Work item
Each record below needs to be retyped exactly.
■ ■ ■ ■ ■ ■ ■
With Kwant, on bands from HSE06 with spin-orbit coupling, we obtain for Ag3CuZnBeSi2Se7S (P1) (donors: 10, acceptors: 10, bias: 0.3) a tunnelling resistance at zero bias of -2.8 log₁₀ of Ω cm².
Simulation summary

- orthorhombic iron disulfide(101) surface: r2SCAN+rVV10 ionization potential (semilocal DFT) 5.18 eV, EA (semi-local DFT) 3.83 eV
- 0.8 µm of Ga4P3Sb, doped to 1e16 cm⁻³: VASP (PBE) BV 19.7 V, log₁₀ J_tun at breakdown 1.77 A/cm², electron drift velocity vn at electrical breakdown 0.657 10⁷ cm/s, field at which the hole ionization coefficient β equals 10⁴ cm⁻¹ 0.244 MV/cm
- HfO2: the (−111) surface of monoclinic HfO2 with 1 N and 3 H added, and 2 O removed, structure 683c87: our DFT code (PBEsol) energy change from the start -1.85 eV
- 2H-aluminum phosphide: r2SCAN+rVV10 net magnetic moment μ 0.00 μB per atom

Mo2AlSb3 [No. 115]
functional: DFT (r2SCAN)
volume: 19.6 Å³ per atom

α-Ta2C [P-3m1]
functional: DFT (r2SCAN)
volume: 13.8 Å³ per atom
measured: volume = 13.77 Å³/atom (293 K, diffraction)

Ir2CuAl4 [No. 166]
functional: PET-OMAD-S (machine-learned potential)
volume: 14.6 Å³ per atom

Sn3N4 [No. 166]
functional: DFT (PBEsol)
volume: 13.0 Å³ per atom

AlScGe2O7 [C2]
functional: r²SCAN+rVV10
volume: 11.2 Å³ per atom

Zn3Ge5 [No. 166]
functional: DFT (r2SCAN)
volume: 18.1 Å³ per atom

NbSi [No. 198]
functional: DFT (PBEsol)
volume: 15.7 Å³ per atom

ZnHfO3 [No. 62]
functional: MACE-MPA-0 (machine-learned potential)
volume: 11.6 Å³ per atom

Mg3Te2Se [Immm]
functional: SevenNet-l3i5 (machine-learned potential)
volume: 24.7 Å³ per atom

BaZnTe2O7 [No. 40], -3% (001) biaxial strain
functional: DFT (r2SCAN)
volume: 13.6 Å³ per atom
measured: unstrained BaZnTe2O7 (Ama2): volume = 14.12 Å³/atom (296 K, diffraction)

W2Nb2S4TeSe3 [No. 6]
functional: r²SCAN+rVV10
volume: 20.8 Å³ per atom

Ti4C5 [No. 87]
functional: DFT (r2SCAN)
volume: 11.2 Å³ per atom

Hf3TaCN3 [No. 47]
functional: DFT (r2SCAN)
volume: 11.5 Å³ per atom

VNi2Si2 [No. 139]
functional: hybrid DFT (HSE06)
volume: 12.2 Å³ per atom

Y2CuAl3 [Cm]
functional: HSE12s
volume: 20.5 Å³ per atom

ScCu2O4 [No. 88]
functional: DFT (r2SCAN)
volume: 9.9 Å³ per atom

CsCl-type CoSi, -0.75% (001) biaxial strain
functional: DFT (r2SCAN)
volume: 10.5 Å³ per atom

HfZn2Ge [No. 123]
functional: r²SCAN+SOC
volume: 16.0 Å³ per atom

Ge3Sn3Se2Te4 [No. 12]
functional: PET-MAD-S 1.6 (machine-learned potential)
volume: 28.9 Å³ per atom

TaAu6Al [No. 123]
functional: DFT (PBEsol)
volume: 17.0 Å³ per atom

Mg2GeO4 [No. 74], +2% [001] uniaxial strain
functional: hybrid DFT (HSE06)
volume: 10.4 Å³ per atom
measured: unstrained Mg2GeO4 (Fd-3m): volume = 10.01 Å³/atom (diffraction)

Mg3ZnO4 [No. 166]
functional: DFT (LDA)
volume: 9.2 Å³ per atom

K3RbAg2Sb2 [No. 6]
functional: DFT (r2SCAN)
volume: 35.2 Å³ per atom

In2Ga2As3Sb [No. 156]
functional: GFN1-xTB (tight binding)
volume: 26.6 Å³ per atom

Y3PS2 [No. 71]
functional: DFT (r2SCAN)
volume: 21.7 Å³ per atom

Ru2Rh [R32]
functional: r²SCAN+D3(BJ)+SOC
volume: 13.4 Å³ per atom

NaC [No. 189]
functional: DFT (r2SCAN)
volume: 16.2 Å³ per atom
measured: NaC (I41/acd): volume = 18.01 Å³/atom (diffraction)

Cu2SiS3 [No. 44]
functional: PBEsol+D3
volume: 16.9 Å³ per atom

Sn2Sb2Se5 [Cm]
functional: DFT (LDA)
volume: 26.8 Å³ per atom

Li4IClBr2 [No. 82]
functional: vdW-DF-cx
volume: 26.5 Å³ per atom

Ag3Tl2BiO6 [No. 12]
functional: hybrid DFT (HSE06)
volume: 16.9 Å³ per atom

NiAs-type ScTe [P63/mmc], +1% uniaxial strain along [1-100]
functional: HISS
volume: 25.5 Å³ per atom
■ ■ ■ ■ ■ ■ ■
Task solution
With Kwant, on bands from HSE06 with spin-orbit coupling, we obtain for Ag3CuZnBeSi2Se7S (P1) (donors: 10, acceptors: 10, bias: 0.3) a tunnelling resistance at zero bias of -2.8 log₁₀ of Ω cm².
Simulation summary

- orthorhombic iron disulfide(101) surface: r2SCAN+rVV10 ionization potential (semilocal DFT) 5.18 eV, EA (semi-local DFT) 3.83 eV
- 0.8 µm of Ga4P3Sb, doped to 1e16 cm⁻³: VASP (PBE) BV 19.7 V, log₁₀ J_tun at breakdown 1.77 A/cm², electron drift velocity vn at electrical breakdown 0.657 10⁷ cm/s, field at which the hole ionization coefficient β equals 10⁴ cm⁻¹ 0.244 MV/cm
- HfO2: the (−111) surface of monoclinic HfO2 with 1 N and 3 H added, and 2 O removed, structure 683c87: our DFT code (PBEsol) energy change from the start -1.85 eV
- 2H-aluminum phosphide: r2SCAN+rVV10 net magnetic moment μ 0.00 μB per atom

Mo2AlSb3 [No. 115]
functional: DFT (r2SCAN)
volume: 19.6 Å³ per atom

α-Ta2C [P-3m1]
functional: DFT (r2SCAN)
volume: 13.8 Å³ per atom
measured: volume = 13.77 Å³/atom (293 K, diffraction)

Ir2CuAl4 [No. 166]
functional: PET-OMAD-S (machine-learned potential)
volume: 14.6 Å³ per atom

Sn3N4 [No. 166]
functional: DFT (PBEsol)
volume: 13.0 Å³ per atom

AlScGe2O7 [C2]
functional: r²SCAN+rVV10
volume: 11.2 Å³ per atom

Zn3Ge5 [No. 166]
functional: DFT (r2SCAN)
volume: 18.1 Å³ per atom

NbSi [No. 198]
functional: DFT (PBEsol)
volume: 15.7 Å³ per atom

ZnHfO3 [No. 62]
functional: MACE-MPA-0 (machine-learned potential)
volume: 11.6 Å³ per atom

Mg3Te2Se [Immm]
functional: SevenNet-l3i5 (machine-learned potential)
volume: 24.7 Å³ per atom

BaZnTe2O7 [No. 40], -3% (001) biaxial strain
functional: DFT (r2SCAN)
volume: 13.6 Å³ per atom
measured: unstrained BaZnTe2O7 (Ama2): volume = 14.12 Å³/atom (296 K, diffraction)

W2Nb2S4TeSe3 [No. 6]
functional: r²SCAN+rVV10
volume: 20.8 Å³ per atom

Ti4C5 [No. 87]
functional: DFT (r2SCAN)
volume: 11.2 Å³ per atom

Hf3TaCN3 [No. 47]
functional: DFT (r2SCAN)
volume: 11.5 Å³ per atom

VNi2Si2 [No. 139]
functional: hybrid DFT (HSE06)
volume: 12.2 Å³ per atom

Y2CuAl3 [Cm]
functional: HSE12s
volume: 20.5 Å³ per atom

ScCu2O4 [No. 88]
functional: DFT (r2SCAN)
volume: 9.9 Å³ per atom

CsCl-type CoSi, -0.75% (001) biaxial strain
functional: DFT (r2SCAN)
volume: 10.5 Å³ per atom

HfZn2Ge [No. 123]
functional: r²SCAN+SOC
volume: 16.0 Å³ per atom

Ge3Sn3Se2Te4 [No. 12]
functional: PET-MAD-S 1.6 (machine-learned potential)
volume: 28.9 Å³ per atom

TaAu6Al [No. 123]
functional: DFT (PBEsol)
volume: 17.0 Å³ per atom

Mg2GeO4 [No. 74], +2% [001] uniaxial strain
functional: hybrid DFT (HSE06)
volume: 10.4 Å³ per atom
measured: unstrained Mg2GeO4 (Fd-3m): volume = 10.01 Å³/atom (diffraction)

Mg3ZnO4 [No. 166]
functional: DFT (LDA)
volume: 9.2 Å³ per atom

K3RbAg2Sb2 [No. 6]
functional: DFT (r2SCAN)
volume: 35.2 Å³ per atom

In2Ga2As3Sb [No. 156]
functional: GFN1-xTB (tight binding)
volume: 26.6 Å³ per atom

Y3PS2 [No. 71]
functional: DFT (r2SCAN)
volume: 21.7 Å³ per atom

Ru2Rh [R32]
functional: r²SCAN+D3(BJ)+SOC
volume: 13.4 Å³ per atom

NaC [No. 189]
functional: DFT (r2SCAN)
volume: 16.2 Å³ per atom
measured: NaC (I41/acd): volume = 18.01 Å³/atom (diffraction)

Cu2SiS3 [No. 44]
functional: PBEsol+D3
volume: 16.9 Å³ per atom

Sn2Sb2Se5 [Cm]
functional: DFT (LDA)
volume: 26.8 Å³ per atom

Li4IClBr2 [No. 82]
functional: vdW-DF-cx
volume: 26.5 Å³ per atom

Ag3Tl2BiO6 [No. 12]
functional: hybrid DFT (HSE06)
volume: 16.9 Å³ per atom

NiAs-type ScTe [P63/mmc], +1% uniaxial strain along [1-100]
functional: HISS
volume: 25.5 Å³ per atom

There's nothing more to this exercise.